■ TO DO: Every line below needs to be reproduced exactly.

■ DATA SECTION:
┌────────
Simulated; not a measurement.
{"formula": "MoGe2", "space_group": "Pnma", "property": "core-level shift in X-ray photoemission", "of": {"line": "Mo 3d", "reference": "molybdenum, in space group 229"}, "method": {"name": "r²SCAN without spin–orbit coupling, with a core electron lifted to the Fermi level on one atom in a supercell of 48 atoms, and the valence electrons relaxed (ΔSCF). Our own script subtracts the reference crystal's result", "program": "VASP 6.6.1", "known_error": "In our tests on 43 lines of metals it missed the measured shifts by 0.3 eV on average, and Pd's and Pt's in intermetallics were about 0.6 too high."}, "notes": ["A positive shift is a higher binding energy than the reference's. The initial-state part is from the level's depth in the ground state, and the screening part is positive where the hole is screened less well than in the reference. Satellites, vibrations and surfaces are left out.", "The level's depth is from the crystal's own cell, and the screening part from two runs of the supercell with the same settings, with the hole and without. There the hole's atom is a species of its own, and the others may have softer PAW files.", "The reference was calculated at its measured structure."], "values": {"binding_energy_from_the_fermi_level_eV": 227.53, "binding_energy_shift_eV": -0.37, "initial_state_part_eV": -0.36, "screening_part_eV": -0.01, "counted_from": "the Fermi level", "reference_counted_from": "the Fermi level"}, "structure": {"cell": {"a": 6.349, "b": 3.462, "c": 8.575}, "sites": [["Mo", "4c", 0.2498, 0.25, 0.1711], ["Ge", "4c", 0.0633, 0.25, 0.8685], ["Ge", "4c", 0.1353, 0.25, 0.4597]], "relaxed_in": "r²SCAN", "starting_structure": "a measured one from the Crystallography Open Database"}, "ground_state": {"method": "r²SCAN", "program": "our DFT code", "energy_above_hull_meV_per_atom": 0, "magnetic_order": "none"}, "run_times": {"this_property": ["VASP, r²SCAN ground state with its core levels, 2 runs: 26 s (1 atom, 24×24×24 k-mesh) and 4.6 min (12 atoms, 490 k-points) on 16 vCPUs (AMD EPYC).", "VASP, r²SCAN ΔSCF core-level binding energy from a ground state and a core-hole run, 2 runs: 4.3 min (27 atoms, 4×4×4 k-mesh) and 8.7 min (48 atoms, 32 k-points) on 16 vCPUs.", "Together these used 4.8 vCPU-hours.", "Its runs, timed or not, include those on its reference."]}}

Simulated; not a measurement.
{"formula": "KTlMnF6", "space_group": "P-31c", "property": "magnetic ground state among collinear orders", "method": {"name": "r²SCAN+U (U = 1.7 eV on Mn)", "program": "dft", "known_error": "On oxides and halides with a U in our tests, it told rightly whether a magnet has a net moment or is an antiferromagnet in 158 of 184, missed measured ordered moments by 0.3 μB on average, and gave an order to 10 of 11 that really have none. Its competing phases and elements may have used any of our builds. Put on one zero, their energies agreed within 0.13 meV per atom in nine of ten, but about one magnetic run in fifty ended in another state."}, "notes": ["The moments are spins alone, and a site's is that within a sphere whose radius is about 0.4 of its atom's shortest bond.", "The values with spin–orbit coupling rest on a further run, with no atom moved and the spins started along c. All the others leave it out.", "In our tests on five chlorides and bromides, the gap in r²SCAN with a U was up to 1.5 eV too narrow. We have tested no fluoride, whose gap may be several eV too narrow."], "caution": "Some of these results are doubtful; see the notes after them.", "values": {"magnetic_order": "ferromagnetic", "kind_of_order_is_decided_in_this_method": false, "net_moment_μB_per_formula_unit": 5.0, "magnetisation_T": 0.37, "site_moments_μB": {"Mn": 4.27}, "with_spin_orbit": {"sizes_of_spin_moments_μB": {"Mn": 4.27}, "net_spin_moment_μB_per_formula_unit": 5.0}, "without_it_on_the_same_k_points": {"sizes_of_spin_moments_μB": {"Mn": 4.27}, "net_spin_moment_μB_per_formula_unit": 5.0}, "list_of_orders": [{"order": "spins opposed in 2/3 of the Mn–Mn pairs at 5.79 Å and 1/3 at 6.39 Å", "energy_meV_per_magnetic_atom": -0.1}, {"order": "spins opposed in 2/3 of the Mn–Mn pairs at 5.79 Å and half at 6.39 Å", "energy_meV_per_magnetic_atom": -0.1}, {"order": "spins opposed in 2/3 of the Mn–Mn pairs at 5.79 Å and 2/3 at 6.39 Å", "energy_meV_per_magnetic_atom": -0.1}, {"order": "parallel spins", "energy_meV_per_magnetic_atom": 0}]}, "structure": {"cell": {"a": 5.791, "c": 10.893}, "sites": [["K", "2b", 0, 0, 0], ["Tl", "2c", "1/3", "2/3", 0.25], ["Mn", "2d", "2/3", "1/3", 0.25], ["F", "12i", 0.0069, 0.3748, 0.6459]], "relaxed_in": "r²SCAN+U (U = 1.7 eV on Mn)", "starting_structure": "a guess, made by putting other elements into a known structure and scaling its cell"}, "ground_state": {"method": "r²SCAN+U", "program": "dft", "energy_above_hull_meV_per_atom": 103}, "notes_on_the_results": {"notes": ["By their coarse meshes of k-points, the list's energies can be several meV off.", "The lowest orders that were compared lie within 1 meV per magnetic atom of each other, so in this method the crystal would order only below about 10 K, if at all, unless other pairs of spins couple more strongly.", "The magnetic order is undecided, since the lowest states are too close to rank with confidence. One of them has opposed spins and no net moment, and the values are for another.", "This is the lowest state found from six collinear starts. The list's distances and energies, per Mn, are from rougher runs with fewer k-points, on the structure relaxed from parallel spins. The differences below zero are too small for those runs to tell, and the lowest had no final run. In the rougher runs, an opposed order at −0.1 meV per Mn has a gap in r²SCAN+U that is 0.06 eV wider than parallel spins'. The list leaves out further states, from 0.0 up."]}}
└────────
■ REPLY TO THE EXERCISE:
Simulated; not a measurement.
{"formula": "MoGe2", "space_group": "Pnma", "property": "core-level shift in X-ray photoemission", "of": {"line": "Mo 3d", "reference": "molybdenum, in space group 229"}, "method": {"name": "r²SCAN without spin–orbit coupling, with a core electron lifted to the Fermi level on one atom in a supercell of 48 atoms, and the valence electrons relaxed (ΔSCF). Our own script subtracts the reference crystal's result", "program": "VASP 6.6.1", "known_error": "In our tests on 43 lines of metals it missed the measured shifts by 0.3 eV on average, and Pd's and Pt's in intermetallics were about 0.6 too high."}, "notes": ["A positive shift is a higher binding energy than the reference's. The initial-state part is from the level's depth in the ground state, and the screening part is positive where the hole is screened less well than in the reference. Satellites, vibrations and surfaces are left out.", "The level's depth is from the crystal's own cell, and the screening part from two runs of the supercell with the same settings, with the hole and without. There the hole's atom is a species of its own, and the others may have softer PAW files.", "The reference was calculated at its measured structure."], "values": {"binding_energy_from_the_fermi_level_eV": 227.53, "binding_energy_shift_eV": -0.37, "initial_state_part_eV": -0.36, "screening_part_eV": -0.01, "counted_from": "the Fermi level", "reference_counted_from": "the Fermi level"}, "structure": {"cell": {"a": 6.349, "b": 3.462, "c": 8.575}, "sites": [["Mo", "4c", 0.2498, 0.25, 0.1711], ["Ge", "4c", 0.0633, 0.25, 0.8685], ["Ge", "4c", 0.1353, 0.25, 0.4597]], "relaxed_in": "r²SCAN", "starting_structure": "a measured one from the Crystallography Open Database"}, "ground_state": {"method": "r²SCAN", "program": "our DFT code", "energy_above_hull_meV_per_atom": 0, "magnetic_order": "none"}, "run_times": {"this_property": ["VASP, r²SCAN ground state with its core levels, 2 runs: 26 s (1 atom, 24×24×24 k-mesh) and 4.6 min (12 atoms, 490 k-points) on 16 vCPUs (AMD EPYC).", "VASP, r²SCAN ΔSCF core-level binding energy from a ground state and a core-hole run, 2 runs: 4.3 min (27 atoms, 4×4×4 k-mesh) and 8.7 min (48 atoms, 32 k-points) on 16 vCPUs.", "Together these used 4.8 vCPU-hours.", "Its runs, timed or not, include those on its reference."]}}

Simulated; not a measurement.
{"formula": "KTlMnF6", "space_group": "P-31c", "property": "magnetic ground state among collinear orders", "method": {"name": "r²SCAN+U (U = 1.7 eV on Mn)", "program": "dft", "known_error": "On oxides and halides with a U in our tests, it told rightly whether a magnet has a net moment or is an antiferromagnet in 158 of 184, missed measured ordered moments by 0.3 μB on average, and gave an order to 10 of 11 that really have none. Its competing phases and elements may have used any of our builds. Put on one zero, their energies agreed within 0.13 meV per atom in nine of ten, but about one magnetic run in fifty ended in another state."}, "notes": ["The moments are spins alone, and a site's is that within a sphere whose radius is about 0.4 of its atom's shortest bond.", "The values with spin–orbit coupling rest on a further run, with no atom moved and the spins started along c. All the others leave it out.", "In our tests on five chlorides and bromides, the gap in r²SCAN with a U was up to 1.5 eV too narrow. We have tested no fluoride, whose gap may be several eV too narrow."], "caution": "Some of these results are doubtful; see the notes after them.", "values": {"magnetic_order": "ferromagnetic", "kind_of_order_is_decided_in_this_method": false, "net_moment_μB_per_formula_unit": 5.0, "magnetisation_T": 0.37, "site_moments_μB": {"Mn": 4.27}, "with_spin_orbit": {"sizes_of_spin_moments_μB": {"Mn": 4.27}, "net_spin_moment_μB_per_formula_unit": 5.0}, "without_it_on_the_same_k_points": {"sizes_of_spin_moments_μB": {"Mn": 4.27}, "net_spin_moment_μB_per_formula_unit": 5.0}, "list_of_orders": [{"order": "spins opposed in 2/3 of the Mn–Mn pairs at 5.79 Å and 1/3 at 6.39 Å", "energy_meV_per_magnetic_atom": -0.1}, {"order": "spins opposed in 2/3 of the Mn–Mn pairs at 5.79 Å and half at 6.39 Å", "energy_meV_per_magnetic_atom": -0.1}, {"order": "spins opposed in 2/3 of the Mn–Mn pairs at 5.79 Å and 2/3 at 6.39 Å", "energy_meV_per_magnetic_atom": -0.1}, {"order": "parallel spins", "energy_meV_per_magnetic_atom": 0}]}, "structure": {"cell": {"a": 5.791, "c": 10.893}, "sites": [["K", "2b", 0, 0, 0], ["Tl", "2c", "1/3", "2/3", 0.25], ["Mn", "2d", "2/3", "1/3", 0.25], ["F", "12i", 0.0069, 0.3748, 0.6459]], "relaxed_in": "r²SCAN+U (U = 1.7 eV on Mn)", "starting_structure": "a guess, made by putting other elements into a known structure and scaling its cell"}, "ground_state": {"method": "r²SCAN+U", "program": "dft", "energy_above_hull_meV_per_atom": 103}, "notes_on_the_results": {"notes": ["By their coarse meshes of k-points, the list's energies can be several meV off.", "The lowest orders that were compared lie within 1 meV per magnetic atom of each other, so in this method the crystal would order only below about 10 K, if at all, unless other pairs of spins couple more strongly.", "The magnetic order is undecided, since the lowest states are too close to rank with confidence. One of them has opposed spins and no net moment, and the values are for another.", "This is the lowest state found from six collinear starts. The list's distances and energies, per Mn, are from rougher runs with fewer k-points, on the structure relaxed from parallel spins. The differences below zero are too small for those runs to tell, and the lowest had no final run. In the rougher runs, an opposed order at −0.1 meV per Mn has a gap in r²SCAN+U that is 0.06 eV wider than parallel spins'. The list leaves out further states, from 0.0 up."]}}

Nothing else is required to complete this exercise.